As a responsible business owner, you no doubt make sure that you are properly insured for any liabilities resulting from damage to other parties.

But, imagine the following scenarios:

  • What if a visitor trips and falls at your business, breaking a leg and is unable to work for a few months while they recover?
  • What if a customer suspected of stealing later proves his innocence and sues for defamation of character?
  • What if one of your employees, driving a company truck, rams into a passenger car severely injuring some of the occupants?

The costs of a large financial settlement could surpass the primary liability limits of your existing insurance policies, leaving your business responsible for the rest of those costs. And a high-cost accident or lawsuit could potentially put your company out of business.

To avoid any of these scenarios, it’s wise to carry a commercial umbrella policy, which will essentially pick up where your primary insurance leaves off — or runs out.

All of your policies have limits. Once those limits have been breached, the other party can sue and go after your firm’s assets. Breaching those limits is getting easier due to the increasing prices of vehicles as well as health care costs, should the other party suffer physical injuries.

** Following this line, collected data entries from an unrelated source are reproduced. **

# The melt: density, structure, diffusion and viscosity: NaCuAgAuO2, polymorph F1

The nominal charges in NaCuAgAuO2 are Na +1, Cu +1, Ag +1, Au +1 and O -2.

Classical molecular dynamics of the melt in a learned interatomic potential, with diffusion from mean squared displacements and viscosity from the Green–Kubo relation. A melt has no memory of a polymorph, so this holds for the composition. The box holds 360 atoms for 82 ps, so the melt cannot part into two liquids or lose a gas as a real one might, and diffusion in so small a box is somewhat too slow. The nuclei are classical, and the potential has no explicit electrons.

A box of 360 atoms was melted at 2000 K and drawn out into a cube. Copies were run at 1.05, 1.2 and 1.35 times 1390 K, from which a slab of polymorph F1 showed signs of melting beside its melt in the runs on the crystal. The melting point may lie well below that. Each settled for 12 ps and was measured for 20 ps at zero pressure, and then ran for 50 ps at its mean volume with a weak thermostat. The time step was 2 fs.

A run is left out if it swelled to over 2.5 times the volume of the crystal at rest, as when something boils off, or if its volume drifted steadily by over 6% from the first three tenths of the measured stretch to the last three. So is any run hotter than one that swelled.

| T (K) | Volume over the crystal's | Drift (%) | Kept |
| --- | --- | --- | --- |
| 1460 | 1.30 ± 0.01 | -2.0 | yes |
| 1670 | 1.36 ± 0.01 | -0.2 | yes |
| 1880 | 1.40 ± 0.02 | -0.2 | yes |

## Density and heat capacity

The enthalpy is measured from the crystal at rest, whose volume is 13.23 Å³ per atom. Errors are from five blocks, and are doubled, since a melt's blocks are correlated. The density is 1.66054 × 70.561/V, where 70.561 is the mean atomic mass.

| T set (K) | T found (K) | Enthalpy (meV/atom) | V (Å³/atom) | Density (g/cm³) |
| --- | --- | --- | --- | --- |
| 1460 | 1473 | 678.6 ± 4.5 | 17.25 ± 0.17 | 6.794 ± 0.069 |
| 1670 | 1696 | 775.7 ± 8.0 | 17.94 ± 0.08 | 6.531 ± 0.031 |
| 1880 | 1877 | 834.9 ± 10.9 | 18.52 ± 0.22 | 6.327 ± 0.074 |

A melt that is still settling, or boiling, shows a drift. These are successive tenths of each measured stretch, as the enthalpy and V.

| Tenth | 1460 K | 1670 K | 1880 K |
| --- | --- | --- | --- |
| 1 | 690.6, 17.36 | 767.5, 18.04 | 833.3, 18.87 |
| 2 | 670.5, 17.23 | 777.0, 18.11 | 827.8, 18.45 |
| 3 | 690.8, 17.68 | 785.2, 17.82 | 828.6, 18.63 |
| 4 | 678.6, 17.37 | 797.7, 18.17 | 820.8, 18.32 |
| 5 | 676.1, 17.12 | 777.0, 17.92 | 827.9, 18.17 |
| 6 | 685.0, 17.37 | 765.9, 17.78 | 828.0, 18.32 |
| 7 | 678.3, 17.08 | 774.9, 17.75 | 848.0, 18.59 |
| 8 | 664.6, 16.90 | 773.6, 18.13 | 862.9, 19.12 |
| 9 | 675.9, 17.16 | 765.9, 17.72 | 838.2, 18.43 |
| 10 | 675.9, 17.18 | 772.3, 17.99 | 833.7, 18.29 |

A straight line's slope is Σ (T − T̄) y / Σ (T − T̄)², with the temperatures found, and its error is from the points' errors or their scatter, whichever is larger. With y = ln V the expansion is 14.43/81902 = 176 ± 38 × 10⁻⁶/K, and with y the enthalpy the heat capacity is 31836/81902 = 0.3887 meV/K per atom, or 4.51 ± 0.36 k.

## Structure

g(r) is the density of one element's atoms at a distance r from another's, over their mean density. It was gathered in steps of 0.05 Å, and is printed in steps of 0.1 Å from the first that isn't empty.

At 1460 K:

| r (Å) | O–O | O–Na | O–Cu | O–Ag | O–Au | Na–Na | Na–Cu | Na–Ag | Na–Au | Cu–Cu | Cu–Ag | Cu–Au | Ag–Ag | Ag–Au | Au–Au |
| --- | --- | --- | --- | --- | --- | --- | --- | --- | --- | --- | --- | --- | --- | --- | --- |
| 1.15 | 0.03 | 0 | 0 | 0 | 0 | 0 | 0 | 0 | 0 | 0 | 0 | 0 | 0 | 0 | 0 |
| 1.25 | 0.49 | 0 | 0 | 0 | 0 | 0 | 0 | 0 | 0 | 0 | 0 | 0 | 0 | 0 | 0 |
| 1.35 | 1.16 | 0 | 0 | 0 | 0 | 0 | 0 | 0 | 0 | 0 | 0 | 0 | 0 | 0 | 0 |
| 1.45 | 0.69 | 0 | 0 | 0 | 0 | 0 | 0 | 0 | 0 | 0 | 0 | 0 | 0 | 0 | 0 |
| 1.55 | 0.36 | 0 | 0.03 | 0 | 0 | 0 | 0 | 0 | 0 | 0 | 0 | 0 | 0 | 0 | 0 |
| 1.65 | 0.13 | 0 | 1.19 | 0 | 0 | 0 | 0 | 0 | 0 | 0 | 0 | 0 | 0 | 0 | 0 |
| 1.75 | 0.03 | 0 | 6.72 | 0 | 0.03 | 0 | 0 | 0 | 0 | 0 | 0 | 0 | 0 | 0 | 0 |
| 1.85 | 0.01 | 0.11 | 9.67 | 0.06 | 0.40 | 0 | 0 | 0 | 0 | 0 | 0 | 0 | 0 | 0 | 0 |
| 1.95 | 0 | 0.70 | 6.71 | 0.48 | 1.52 | 0 | 0 | 0 | 0 | 0 | 0 | 0 | 0 | 0 | 0 |
| 2.05 | 0.01 | 2.03 | 3.20 | 1.38 | 1.91 | 0 | 0 | 0 | 0 | 0 | 0 | 0 | 0 | 0 | 0 |
| 2.15 | 0.02 | 3.21 | 1.50 | 1.94 | 1.24 | 0.01 | 0.01 | 0 | 0 | 0.07 | 0 | 0.01 | 0 | 0 | 0 |
| 2.25 | 0.06 | 3.99 | 0.75 | 1.95 | 0.69 | 0.08 | 0.04 | 0 | 0 | 0.32 | 0.06 | 0.06 | 0 | 0 | 0.01 |
| 2.35 | 0.16 | 3.71 | 0.49 | 1.63 | 0.45 | 0.11 | 0.15 | 0.03 | 0.01 | 0.75 | 0.29 | 0.20 | 0.07 | 0.07 | 0.16 |
| 2.45 | 0.31 | 3.27 | 0.35 | 1.28 | 0.30 | 0.26 | 0.38 | 0.06 | 0.03 | 1.37 | 0.72 | 0.53 | 0.51 | 0.62 | 0.98 |
| 2.55 | 0.56 | 2.60 | 0.31 | 0.97 | 0.25 | 0.50 | 0.71 | 0.19 | 0.10 | 1.79 | 1.24 | 0.84 | 1.63 | 2.20 | 3.47 |
| 2.65 | 0.76 | 2.03 | 0.33 | 0.81 | 0.20 | 0.65 | 1.21 | 0.29 | 0.20 | 2.13 | 1.51 | 1.03 | 2.69 | 3.94 | 5.93 |
| 2.75 | 0.95 | 1.65 | 0.33 | 0.66 | 0.22 | 1.01 | 1.68 | 0.41 | 0.35 | 2.34 | 1.60 | 1.03 | 3.19 | 4.61 | 6.94 |
| 2.85 | 1.04 | 1.46 | 0.35 | 0.61 | 0.23 | 1.33 | 2.04 | 0.64 | 0.57 | 2.26 | 1.63 | 0.95 | 3.42 | 4.44 | 6.04 |
| 2.95 | 1.14 | 1.15 | 0.38 | 0.56 | 0.26 | 1.65 | 2.31 | 0.75 | 0.60 | 2.14 | 1.46 | 0.94 | 3.18 | 3.79 | 5.01 |
| 3.05 | 1.15 | 1.03 | 0.40 | 0.54 | 0.29 | 1.74 | 2.50 | 0.79 | 0.72 | 1.78 | 1.35 | 0.84 | 2.73 | 3.11 | 3.46 |
| 3.15 | 1.20 | 0.95 | 0.47 | 0.56 | 0.28 | 1.87 | 2.39 | 0.87 | 0.66 | 1.59 | 1.22 | 0.78 | 2.33 | 2.48 | 2.73 |
| 3.25 | 1.21 | 0.89 | 0.50 | 0.59 | 0.36 | 1.99 | 2.32 | 0.89 | 0.72 | 1.41 | 1.19 | 0.61 | 1.94 | 2.05 | 2.10 |
| 3.35 | 1.33 | 0.88 | 0.53 | 0.59 | 0.42 | 1.90 | 2.13 | 0.86 | 0.65 | 1.30 | 1.05 | 0.60 | 1.56 | 1.59 | 1.72 |
| 3.45 | 1.56 | 0.87 | 0.63 | 0.62 | 0.45 | 1.96 | 1.97 | 0.83 | 0.60 | 1.09 | 0.98 | 0.53 | 1.43 | 1.44 | 1.38 |
| 3.55 | 1.84 | 0.86 | 0.70 | 0.63 | 0.49 | 1.97 | 1.87 | 0.76 | 0.58 | 1.01 | 0.83 | 0.50 | 1.24 | 1.21 | 1.26 |
| 3.65 | 1.81 | 0.86 | 0.76 | 0.68 | 0.54 | 1.73 | 1.73 | 0.75 | 0.49 | 0.87 | 0.78 | 0.47 | 1.11 | 1.18 | 1.17 |
| 3.75 | 1.74 | 0.90 | 0.86 | 0.71 | 0.56 | 1.65 | 1.60 | 0.71 | 0.52 | 0.81 | 0.78 | 0.43 | 1.07 | 1.07 | 1.13 |
| 3.85 | 1.58 | 0.91 | 0.96 | 0.73 | 0.63 | 1.55 | 1.56 | 0.67 | 0.51 | 0.66 | 0.72 | 0.48 | 0.92 | 1.03 | 1.17 |
| 3.95 | 1.51 | 0.97 | 1.06 | 0.75 | 0.65 | 1.49 | 1.41 | 0.67 | 0.45 | 0.54 | 0.70 | 0.44 | 1.00 | 1.02 | 1.09 |
| 4.05 | 1.42 | 1.04 | 1.18 | 0.79 | 0.71 | 1.38 | 1.35 | 0.65 | 0.43 | 0.59 | 0.69 | 0.43 | 0.97 | 0.97 | 1.08 |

An umbrella policy will also cover you for liability for which there is no primary insurance, or when a primary policy includes an exclusion that the umbrella policy doesn’t.

Unfurling the umbrella

An umbrella policy will kick in after limits are breached for:

  • Commercial general liability (bodily injury, property damage, personal injury, defense costs and attorney’s fees, limited contractual liability).
  • Business owner’s liability.
  • Business auto liability.
  • Employer’s liability.

Most umbrella insurers require you to purchase primary insurance coverage before selling you an umbrella policy — for example, general liability insurance, auto liability insurance, workers’ compensation or employers’ liability insurance.

Umbrella policy limits may range from $1 million to $10 million, depending on the policy and the insurance company underwriting the policy.

Excess liability

If your company operates in a business area that has potentially higher liabilities, you can secure an excess liability policy that kicks in after the umbrella policy is breached.

This coverage provides extra liability limits over an umbrella policy. It typically follows the terms of the first underlying insurance policy.

Higher limits may be necessary for businesses with high loss potential, high profile, sizable sales, numerous assets, large auto fleets, a worldwide presence, and/or significant public exposure.

The takeaway

Every business is at risk of being sued at some point, and some companies see more litigation than others. It’s important that you carry the appropriate amount of liability coverage to account for the most common risks your business may face.